According to the retail group, the move marks another important milestone in the simplification of its international portfolio, as it focuses on South Africa.

The group has entered into an agreement with A.F. Blakemore & Son (AFB), a well-known family-owned SPAR UK wholesaler with over a century of experience, for the sale.

The deal includes the sale of AWG’s company-owned stores, warehouses, and logistics infrastructure.

Additionally, negotiations are at an advanced stage to sell another 63 AWG stores to third-party operators, it said.

Notably, while this marks the end of its UK operation, the group said it will retain its Irish interests.

SPAR South Africa entered the UK market in 2014 when it acquired a majority stake in BWG Group, which in turn owned the Appleby Westward Group.
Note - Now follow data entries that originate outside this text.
First-principles data

[PBE+U] Mg2Cr3O8 (P63mc): net magnetization = 0.46 Bohr magnetons per atom
[DFT-PBE] ordered Sr0.5Ca0.5MnBi2 (P4mm), -2.4% uniaxial deformation along [100] (remark: not the ground state): net magnetization = 0.99 Bohr magnetons per atom
[DFT-r2SCAN] BiFeVO5 (P-1): net magnetization = 0.50 Bohr magnetons per atom
[DFT-r2SCAN] CrAu4 (I4/m): net magnetization = 0.82 Bohr magnetons per atom
[DFT (LDA)] V3Ga (vanadium-gallium) (P63/mmc): net magnetization = 0.00 Bohr magnetons per atom
[DFT-PBE] ordered CrW0.5Mo0.5N2 (Pmm2), (001) in-plane biaxial strain of +1.5%: net magnetization = 0.36 Bohr magnetons per atom
[DFT-PBE] MnFePdNi (Pmmm): net magnetization = 1.83 Bohr magnetons per atom
[DFT-r2SCAN] Fe2NiF6 (P42/mnm): net magnetization = 0.00 Bohr magnetons per atom
[DFT-PBE] ordered CoGe0.5Si0.5 (Pmma), at the lattice parameters of Pt2GeSi: net magnetization = 0.38 Bohr magnetons per atom
[HSEsol] TiCr2NbO8 (Cmmm), at the lattice parameters of TiRu2NbO8: net magnetization = 0.42 Bohr magnetons per atom
[DFT-PBE] GeReSe4 (P3m1), pressurized to 0.5 GPa: net magnetization = 0.12 Bohr magnetons per atom
[DFT-PBE] Ba3Ru2O7 (I4/mmm): net magnetization = 0.35 Bohr magnetons per atom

Simulation summary

Formula; Symmetry; Functional; Hole conductivity effective mass (directional harmonic mean) [m_0]
yttrium niobate; P4̄m2; PW91; 1.395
Computed values

Compound & Space group & System & Functional & Remark & Result \\
\hline
tetragonal dimolybdenum nitride (Mo2N) & I41/amd, tetragonal & vacancy-assisted Ta migration, Mo-site substitutional–vacancy pair, vacancy also on the Mo site & PBEsol on r2SCAN geometries & the same calculation in r2SCAN missed its lab check; the host's order may not be its lowest; the perfect host can distort, which makes this less sure; a lower path may be missing & Q at fixed vacancy concentration 2.68 eV \\
Ga(CH5N)H3 crystal (CH5N: SMILES CN) & - & molecular solid, C2/c, 4 f.u. per primitive cell & r2SCAN+rVV10//rev-vdW-DF2 & the same calculation in rev-vdW-DF2 missed its lab check on differences between like compounds & ΔE_sub (static, no vibrations) 81.8 kJ/mol; enthalpy of sublimation at 298 K 76.6 kJ/mol \\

Computed values

Sr2SbNO3 [Cmcm, No. 63] by r²SCAN => atomic volume 14.7 A^3/atom
V2Sn3Se10 [C2/m, No. 12] by rVV10 => DOS within ~0.4 eV of EF 0.631 states/eV per atom, spin polarization ratio near the Fermi energy 40.44 %, largest on-site spin moment 1.045 μB
V4CrMn [P4/mmm, No. 123] by PBEsol => DOS within ~0.4 eV of EF 0.886 states/eV per atom
NbWMo2Se8 [Cm, No. 8], neutral selenium-site vacancy (V_Se) (site 4 of 8), 24-atom cell by r²SCAN+rVV10 => DOS within ~0.4 eV of EF 0.376 states/eV per atom
Mg3Pt12Ge [P4/mmm, No. 123], neutral magnesium on the platinum site (Mg_Pt) (site 3 of 5), 32-atom cell by HSE06 => DOS within ~0.4 eV of EF 0.506 states/eV per atom
ZrSnPtSe5S [Cm, No. 8] by r²SCAN+rVV10 => electron effective mass 0.80 m_e
lanthanum copper oxytelluride [P4/nmm, No. 129], neutral tellurium-site vacancy (V_Te), 32-atom cell by evGW@r²SCAN => computed largest eigenvalue gap in the neighborhood of the Fermi level 2.358 eV, computed highest occupied to lowest unoccupied eigenvalue gap 2.358 eV [measured: undoped LaCuOTe (P4/nmm): band gap 2.31 eV (293 K, optical absorption edge)]
Nb3Ti5C8 [R3m], B substituting for C (site 2 of 8), 4.17% B by r²SCAN => cell parameter a 3.112 Å, cell parameter along the c axis 60.78 Å, mean dopant–neighbour distance over the 6 closest atoms 2.239 Å, relative change in volume per atom 0.395 %
PtSnTe [Pca21, No. 29], neutral platinum on the tellurium site (Pt_Te), 24-atom cell by AM05 => DOS within ~0.4 eV of EF 0.215 states/eV per atom
Ta3O7F [Cmmm, No. 65], (010)-oriented surface, 16.0 Å film by LDA => electron affinity (EA) 3.67 eV
ZrMoSi [Pnma, No. 62], (010)-oriented surface, 5.2 Å film by vdW-DF-C09 (remark: doubtful: it includes the strain energy of another functional's geometry) => surface energy per unit area 3.02 J/m²
LaRh2Zn5 [Immm, No. 71], (010)-oriented surface, 7.5 Å film by HSEsol => workfunction 3.93 eV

Simulation summary

CuMg4Tl5 in P4/m was studied in r2SCAN, where its ΔHf equals 0.02 eV per atom.

NbH3 (niobium trihydride) in Pm-3n was studied in r2SCAN, where its ΔHf equals 0.03 eV per atom.

cubic perovskite cesium lead chloride was studied in r2SCAN, where its ΔHf equals -1.76 eV per atom.

Within r2SCAN, C2Ca2F2KNaO6 in P-3m1 is found to have a ΔHf of -2.48 eV per atom.

Within HSE06, Li2GeO3 (lithium metagermanate) in Cmc21 is found to have a ΔHf of -2.04 eV per atom.

CaGa4 in I4/mmm was studied in r2SCAN, where its ΔHf equals -0.42 eV per atom.

RuGaAl in P4/nmm was studied in r2SCAN+rVV10, where its ΔHf equals -0.56 eV per atom.

AsGeV in P4/nmm was studied in r2SCAN, where its ΔHf equals -0.28 eV per atom.

Within r2SCAN+rVV10, NaScSe3Zn in Pnma is found to have a ΔHf of -1.44 eV per atom.

Within r2SCAN+rVV10, Br6Cs3Sb in Fm-3m is found to have a ΔHf of -1.46 eV per atom.

BrI6LiZn in P1 was studied in r2SCAN, where its ΔHf equals -0.56 eV per atom.

AsMnPt5 in P4/mmm was studied in r2SCAN, where its ΔHf equals -0.43 eV per atom.

Within r2SCAN+rVV10, Cd5SbTe4 in I-4m2 is found to have a ΔHf of -0.36 eV per atom.

Within rev-vdW-DF2, HfSiSe (hafnium silicon selenide) in P4/nmm is found to have a ΔHf of -1.03 eV per atom.

Within r2SCAN+rVV10, HfSbTi in I4/mmm is found to have a ΔHf of -0.61 eV per atom.

Zr2SiSb3 in P-4m2 was studied in r2SCAN+rVV10, where its ΔHf equals -0.66 eV per atom.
DFT results

Formula  Symmetry  Case  Theory  Atomic volume [Å^3/atom]  measured
LiLa2RuO6  No. 14  uniaxial [100] strain of -1%  DFT-r2SCAN  12.2  unstrained LiLa2RuO6 (P21/c): volume 12.20 Å³/atom (diffraction)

First-principles data

BEEF-vdW predicts that GaAlAg<sub>2</sub>SSe<sub>3</sub> in P1, #1 (remark: doubtful: it includes the strain energy of another functional's geometry) has a mixing energy relative to Ag<sub>2</sub>Al<sub>2</sub>SSe<sub>3</sub> and Ag<sub>2</sub>Ga<sub>2</sub>SSe<sub>3</sub> in the C2 structure of 1.614 meV atom⁻¹.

The group took full ownership in 2021.

However, following significant financial losses and pressures over the past few years, the group has been making a concerted effort to exit most of its international operations.
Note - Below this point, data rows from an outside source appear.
Calculated properties

| Crystal | System | Theory | Remark | Al–N distance (attacked atom to leaving atom) [Å] | Interatomic distance from the attacked Al center to the Br of the reacting molecule [Å] | Br(molecule)–H(transferred) distance [Å] | Interatomic distance between the departing N and the migrating H [Å] |
|---|---|---|---|---|---|---|---|
| amorphous phase of AlN | reaction Al-N + HBr → Al-Br + H-N of one molecule with one Al-N bond, in the reaction product formed at one typical 1.87 Å bond, where the attacked Al had 4 N ligands and the departing N bound 3 Al at 110° and 114° to that bond | r2SCAN+rVV10 | a learned potential made the glass; other bonds change too; the molecule falls apart with no barrier; the attacked bond doesn't fully break | 1.96 | 2.61 | 2.46 | 1.03 |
| Compound | Space group | Case | Functional | Remark | A(¹³C) principal value (smallest in magnitude) [MHz] | A(¹³C) principal value (second largest in magnitude) [MHz] | Principal ¹³C hyperfine coupling constant of largest magnitude [MHz] | Part of the ¹³C hyperfine constant a_iso due to core-electron spin polarization [MHz] |
|---|---|---|---|---|---|---|---|---|
| 4H-SiC | P6_3mc | point defect Co_Si, 4H polytype, charge -1, spin 2, on the hexagonal site of Si, about Cs symmetry, nucleus: C with 4 Si at 1.88 to 1.89 Å, 4.77 Å from the atom with the most spin, mean of 2 alike | DFT-HSE06 | the ground state is unsure | 1.79 | 1.84 | 3.24 | -0.31 |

Zr₃Ag₂PdAl₃ (P-62m) by OFR2 => E_f -0.47 eV/atom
Within r²SCAN, Al8 Fe7 (C2221) is found to have a density of 5.04 g/cm³, an energy above competing phases of 29 meV/atom, a cohesive energy of 4.31 eV/atom and a states at Fermi level of 0.49 per eV per atom.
DFT results

trigonal FeCo6Pd in P3m1, trigonal by DFT-r2SCAN (remark: without LO-TO splitting) -> highest-frequency Γ mode without LO–TO splitting 320 cm⁻¹
rhombohedral Ba8RhAu4 in R-3m, rhombohedral, indium substituting for gold (InAu) (site 1 of 2), 1 out of 8 by SOGGA (remark: doubtful: it includes the strain energy of another functional's geometry) -> substitution energy 0.86 eV
orthorhombic CaGa2Al(001) surface in Pnma, orthorhombic, d_slab = 16.7 Å by DFT-PBEsol -> E_surf 0.95 J/m²
monoclinic GaAlInN3 in Cc, monoclinic by DFT-r2SCAN (remark: doubtful) -> hole eff. mass (directional harmonic avg.) 0.495 m_e
triclinic CoNiAl12 in P-1, triclinic by DFT-r2SCAN -> avg. distance from Co to its 10 NNs 2.507 Å
tetragonal Pd4Au3Al in I4/mmm, tetragonal, neutral gold vacancy (VAu) (next to 4 Al and 8 Pd), 32-atom host supercell by DFT-HSE06 -> electronic DOS in a window of about ±0.4 eV centered on the Fermi energy 0.215 states/eV per atom
rhombohedral Co3Al4(10-11) surface in R-3m, rhombohedral, d_slab = 3.4 Å by DFT-r2SCAN -> electronic DOS in a window of about ±0.2 eV centered on the Fermi energy 0.515 states/eV per atom, DOS spin polarization near E_F -40.98 %, largest on-site spin moment 1.210 μB
tetragonal NaMg2AlS4 in I-42m, tetragonal, neutral magnesium on the aluminum site (MgAl), 64-atom host supercell by BEEF-vdW -> theoretical max. energy gap near E_F 3.475 eV, theoretical energy gap between occupied and unoccupied states 0.000 eV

The sale of the UK business follows the sales of SPAR Switzerland and SPAR Poland for the group.

SPAR sold its Swiss business to Tannenwald Holding, selling its entire shareholding in SPAR Switzerland for a total equity value of CHF 46.5 million (R1 billion).

The sale resulted in a cash outflow of CHF 31 million (R680 million) for the group, which included CHF 11.5 million (R250 million) reserved for a settlement with the Swiss Competition Commission. 
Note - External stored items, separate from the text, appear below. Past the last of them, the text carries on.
Q: What does MACE-MPA-0 (machine-learned potential) give for lithium niobite (LiNbO2) (+1% equibiaxial strain in (0001), other strain components zero)?
A: The energy relative to the unstrained cell is 2.961 meV/atom and the mean in-plane stress, positive in tension is 4.623 GPa.

Task: estimate the GGA-PBEsol result for ThBiSe (P4/nmm, no. 129) (at the lattice parameters of ThSbSe).
Answer: calculated band gap 0.00 eV

Q: What does MACE-MPA-0+D3(BJ) (machine-learned potential) give for Ba2YTaO6 (P4/mmm, no. 123)?
A: The formation energy is -3.33 eV/atom.

Q: What does r²SCAN give for ordered Sc0.625In0.375N (Pmm2, no. 25) (+2.4% uniaxial deformation along [010], cell otherwise fixed)?
A: The electron effective mass is 0.37 m_e.

Q: What does LDA give for w-BN (P63mc)?
A: The elastic constant C33 is 1109 GPa, the elastic constant C44 is 351.9 GPa, the Poisson's ratio (Hill average) is 0.123, the Vickers hardness (empirical estimate) is 62.09 GPa, the longitudinal speed of sound in a polycrystal is 16.40 km/s and the transverse speed of sound in a polycrystal is 10.75 km/s.
Experimentally, it has a Knoop hardness of 3400 kgf/mm² (wurtzite), a longitudinal speed of sound of 16000 m/s (wurtzite, orientational average, inelastic X-ray scattering) and a transverse speed of sound of 11450 m/s, or 11.45 km/s (wurtzite, orientational average, inelastic X-ray scattering). Experimentally, BN (cubic, F-43m) has a Poisson's ratio of 0.12 (polycrystal, 298 K).

Q: What does LDA give for 2H-WS2?
A: The lowest optical phonon at the zone centre (negative if imaginary) is 28.37 cm⁻¹.

Task: estimate the MACE-MPA-0+D3(BJ) (machine-learned potential) result for ordered Sc0.8In0.2N (Immm, no. 71) ((001)-plane biaxial strain: +3%).
Answer: volume 12.0 Å³/atom

Task: estimate the GGA-PBEsol result for Sc2O3 (R-3c, no. 167) (uniaxial [1-100] strain of -2%).
Answer: mean transverse strain 0.688 %

Q: What does rev-vdW-DF2 give for ordered AlSe0.75S0.25 (P3m1, no. 156)?
A: The hole mass (harmonic mean over directions) is 0.463 m_e.

Q: What does GGA-PBEsol give for In3Sn (Cm)?
A: The mean distance from the In site to its 7 nearest neighbours is 3.089 Å.

Task: estimate the PW91 result for Au (Fm-3m).
Answer: volume 18.2 Å³/atom
In the lab, it shows a volume of 16.96 Å³/atom (diffraction).

Q: What does HSE06@PBE give for ordered Sb2Se0.5Te2.5 (P1, no. 1) ((100)-plane biaxial strain: +3%)?
A: The calculated band gap is 0.46 eV.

However, Tannenwald has assumed all of SPAR Switzerland’s outstanding debt to third-party financiers, reducing the group’s overall debt.

In a similar move, the group disposed of SPAR Poland for R185 million, but still needed to inject R2.7 billion to recapitalise the business for buyer Specjal. 

The deal removed a loss-making business from SPAR’s balance sheet.

SPAR Group CEO, Reeza Isaacs, said the move is about “making the business leaner and more effective”, freeing up management capacity and capital for the core Southern African markets.

“This transaction reflects the deliberate actions we are taking to reposition SPAR for long-term sustainability and growth across the network,” Isaacs said.

“We are simplifying the Group, strengthening our balance sheet, and ensuring our leadership focus and capital are directed toward the areas where we can create the greatest value.”

Importantly, unlike previous exits, the UK business exit is expected to result in no cash outflow for the group. It was presented as a discontinued operation in its last set of results.

The sale is expected to be completed in stages between June and September 2026.